An AI-generated image for illustration purpose.

An AI-generated image for illustration purpose.

Mary McNamara, Tribune News Service

A while back, I sat in the aggressive discomfort of the bleachers at my youngest daughter’s high school basketball game and vibrated with rage. After nearly 20 years of watching my children play youth sports, I thought I had tamed the “What game are you looking at, ref?” beast that lurks within us all, but no. There it was, roaring to life as my daughter, for reasons clear only to the men with whistles, fouled out in the third quarter. I didn’t yell or suggest that the officials were in cahoots with the other team, as some people to whom I am married did. But I did exacerbate my TMJ. Of course my daughter commits fouls. Everyone commits fouls. But most of these calls appeared ridiculous.

Though not, perhaps, as ridiculous as me. There I sat, a full-grown woman, aware that I was watching the next-to-last season of a decade’s worth of high school sports, and ruining it by quietly coming out of my skin over what I considered a few bad calls. So instead of grinding my teeth into nubs, I finally embraced my ref rage and tried to explore its contours.

What was I furious about, really? That we had paid $24 to watch our daughter sit on the bench? That she comes out of games with bruises all over her midsection and four-inch scratch marks down her arms, but at 5’10” seems to be regularly penalised for playing while tall? That the refs did appear quite chummy with the other team’s coach?

No, I was angry because two other adults had been granted temporary but quite specific control over my daughter’s life and I did not think they were administering it fairly. And there was not a damn thing I could do about it.

As I fast approach the final year of my last round of hands-on parenting, I realised that this is the best, and the worst, part about being the parent of a young athlete: We get a taste of what the future holds long before our direct participation in our child’s life necessarily comes to an end. Years before we send them into a world where parents have little or no role — with college professors, bosses, colleagues, landlords, whatever — youth athletics prepare us for a time when our job, as parents, is to sit, watch and cheer (or grind our teeth) when appropriate. American parents get a lot of flak, often justifiably, for their over-involvement in their children’s lives. But even the non-helicopters among us run a certain amount of interference; it’s part of the job. Up to the middle school years, we might engage in conversations with other parents when young friendships turn into feuds; from pre-K to high school, if a child appears to be struggling academically or socially, we meet with teachers, counselors and administrators. (Some parents, God help them, attempt to do this throughout college.)

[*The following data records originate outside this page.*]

DFT results

cotunnite-type MnF2 (Pnma) by BLYP (remark: not the ground state) => largest spin moment on one atom 4.636 μB [expt.: MnF2 (rutile, P42/mnm): ordered moment 5 μB (for Mn)]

Formula	Space group	Case	Theory	Remark	Result
ordered Hf0.5Zr2.5In4	Cmmm	-	DFT-r2SCAN	-	average DOS within approximately ±0.4 eV of the Fermi level 0.632 states/eV per atom; enthalpy of mixing ΔH_mix from the P4/mbm end members Hf3In4 and Zr3In4 -4.575 meV atom⁻¹
In3Zn3Sc2	Pmmm	-	DFT-r2SCAN	-	average DOS within approximately ±0.4 eV of the Fermi level 0.448 states/eV per atom
In2Au4Pd	Cmmm	neutral Pd-on-In antisite defect (PdIn), 28-atom cell	DFT-HSE06	-	average DOS within approximately ±0.4 eV of the Fermi level 0.296 states/eV per atom
VTiO4	P212121	-	optB88-vdW	-	average DOS within approximately ±0.4 eV of the Fermi level 0.301 states/eV per atom; spin polarisation near the Fermi level 91.24 %; maximum local spin moment 0.958 μ_B
AlB2-type yttrium disilicide	-	Li-on-Si substitution (LiSi), 1 in 16	DFT-r2SCAN	-	average DOS within approximately ±0.4 eV of the Fermi level 0.439 states/eV per atom
SnTi3	Pmmn	-	LAK	-	average DOS within approximately ±0.4 eV of the Fermi level 0.991 states/eV per atom
Pt2Si (diplatinum silicide)	P31m	Ta-on-Pt substitution (TaPt) (11-fold site), 1 in 18	DFT-HSE06	-	average DOS within approximately ±0.4 eV of the Fermi level 0.216 states/eV per atom
VNb4C5	C2/m	B-on-C substitution (B_{C}) (next to 4 Nb and 2 V), 1 in 15	DFT-PBEsol	-	average DOS within approximately ±0.4 eV of the Fermi level 0.414 states/eV per atom
InAu3Sc2	P-3m1	neutral Sc vacancy defect (VSc) (next to 8 Au and 6 In), 36-atom cell	DFT-HSE06	-	average DOS within approximately ±0.4 eV of the Fermi level 0.409 states/eV per atom
NbRh2Pd	P4/mmm	-	DFT (LDA)	-	average DOS within approximately ±0.4 eV of the Fermi level 0.652 states/eV per atom
W2Nb4C5	C2	vanadium-on-W substitution, 25% V	r2SCAN+SOC	-	average DOS within approximately ±0.4 eV of the Fermi level 0.393 states/eV per atom
Al3CuNiRu	P3m1	neutral Ni-on-Ru antisite defect (NiRu), 36-atom cell	rSCAN	-	average DOS within approximately ±0.4 eV of the Fermi level 0.396 states/eV per atom
PtCo2Te4	Fd-3m	neutral native Te interstitial (Te_{i}), 28-atom cell	DFT-PBEsol	-	average DOS within approximately ±0.4 eV of the Fermi level 0.465 states/eV per atom
ZnRh3W2	P4/mmm	neutral Zn-on-Rh antisite defect (ZnRh) (next to 4 Rh, 4 W and 4 Zn), 24-atom cell	DFT-HSE06	-	average DOS within approximately ±0.4 eV of the Fermi level 0.373 states/eV per atom
Be7FeCu8	Fd-3m	far pair	DFT-HSE06	-	average DOS within approximately ±0.4 eV of the Fermi level 0.253 states/eV per atom; spin polarisation near the Fermi level -14.15 %; net spin magnetization integrated over the cell 6.437 μ_B; maximum local spin moment 3.192 μ_B
Sn4Sb3Te	Cmmm	-	DFT-PBEsol	-	average DOS within approximately ±0.4 eV of the Fermi level 0.479 states/eV per atom
AlRh2Mo	P4/mmm	neutral Mo vacancy defect (VMo), 32-atom cell	DFT-HSE06	-	average DOS within approximately ±0.4 eV of the Fermi level 0.378 states/eV per atom
delta-Al3Pd2	P-3m1	Hf-on-Al substitution (HfAl) (6-fold site), 1 in 27	HISS	-	average DOS within approximately ±0.4 eV of the Fermi level 0.196 states/eV per atom
Sr2Pt4NiGe3	P-4m2	-	BEEF-vdW	-	average DOS within approximately ±0.4 eV of the Fermi level 0.700 states/eV per atom
Ta2GaC MAX phase	P63/mmc	Pb substituting for Ta, 1 in 16	OFR2	-	average DOS within approximately ±0.4 eV of the Fermi level 0.379 states/eV per atom
AlCoSi	P21/m	neutral Si vacancy defect (VSi), 36-atom cell	r2SCAN+rVV10	doubtful: the average over energy may be far from the value at the Fermi level itself, and can even change the other way	average DOS within approximately ±0.4 eV of the Fermi level 0.384 states/eV per atom
Ti4Mo3Al9	P4/mmm	neutral Mo vacancy (site 2 of 2), 32-atom cell	DFT-r2SCAN	-	average DOS within approximately ±0.4 eV of the Fermi level 0.611 states/eV per atom
Pd4Cu	I4/mmm	-	DFT-r2SCAN	-	average DOS within approximately ±0.4 eV of the Fermi level 1.435 states/eV per atom
Ga3Ba2Si	Fmmm	Cu-on-Si substitution (CuSi), 1 in 4	DFT-r2SCAN	-	average DOS within approximately ±0.4 eV of the Fermi level 0.500 states/eV per atom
Simulation summary

Hf3 S1 Se1 Te4 in No. 156, (0001)-plane biaxial strain: +0.8%
functional: mTASK
average DOS within approximately ±0.2 eV of the Fermi level: 0.057 states/eV per atom

Ag2 Mg2 Sb4 Sr3 in No. 164
functional: r2SCAN
theoretical density: 5.189 g/cm3
mean nearest-neighbor separation: 2.988 Å
cell length a: 4.758 Å
lattice parameter c: 16.55 Å
mean first-shell distance at the Sb site: 2.830 Å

{"compound": "HfSbTe4", "space_group": "C2/m, no. 12", "method": "r2SCAN+D3(BJ)", "near-Fermi-level density of states (DOS, window half-width ≈ 0.2 eV) [states/eV per atom]": 0.432}
{"compound": "Ti5Pt4Au", "space_group": "P4/mmm", "method": "GGA-PBEsol", "remark": "without LO-TO splitting", "top zone-centre optical mode [cm-1]": 292}
{"compound": "Al2Ga6As5Sb3", "space_group": "R3m, no. 160", "method": "PET-OMAD-S (machine-learned potential)", "mean atomic volume [Å³/atom]": 25.0}
{"compound": "NbRu2Mg", "space_group": "Fm-3m", "method": "HSE06 hybrid DFT", "mean atomic volume [Å³/atom]": 14.9}
{"compound": "AuScSr2O6", "space_group": "Fm-3m, no. 225", "system": "at 6 GPa", "method": "HSE06 hybrid DFT", "theoretical E_gap [eV]": 3.46}
{"compound": "Mg2ScTaO6", "space_group": "R3", "method": "HSE06 hybrid DFT", "theoretical direct gap E_g,dir [eV]": 6.241, "hole effective mass (harmonic mean over directions) [m_e]": 2.053}
{"compound": "Ga4TeSe3", "space_group": "R3m, no. 160", "method": "r2SCAN+D3(BJ)", "theoretical E_gap [eV]": 1.18}
{"compound": "AlGa2Ni4Lu", "space_group": "R-3m, no. 166", "system": "+1% biaxial strain in the (10-10) plane", "method": "SG4", "near-Fermi-level density of states (DOS, window half-width ≈ 0.2 eV) [states/eV per atom]": 0.483}
{"compound": "AlIn5P4Sb2", "space_group": "Pm, no. 6", "method": "r2SCANh", "theoretical direct gap E_g,dir [eV]": 0.562}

When it comes to sports, however — well, let’s just say I have learned the hard way that once your child is 8 or 9, no coach has any interest in your thoughts on their abilities or the position, number of minutes or role those abilities should accord them. And your child will not appreciate your efforts either. In my house, the simple phrase “Maybe I should just talk to your coach” has long guaranteed improved study habits / tone of voice / chore completion. Honestly, they would, and will, do anything to prevent this disaster from occurring. As for the refs, unless you actually know the people wielding the whistles, the only appropriate interaction is a friendly nod, silence and a word of thanks at the end of the game.

Sports can teach kids many things — the necessity of practice and commitment, the importance of teamwork, the ability to take direction and remain composed under pressure. Parents, on the other hand, mainly learn to let go and suck it up. Which are difficult but very useful lessons. If you genuinely think a coach is terrible, you can take your kid off the team. But by its very nature, being coached is often an uncomfortable, and occasionally infuriating and/or devastating, process.

 Which you, as a parent, are experiencing secondhand. Most likely you will be forced, by your own child if not common sense, into an active course of doing nothing.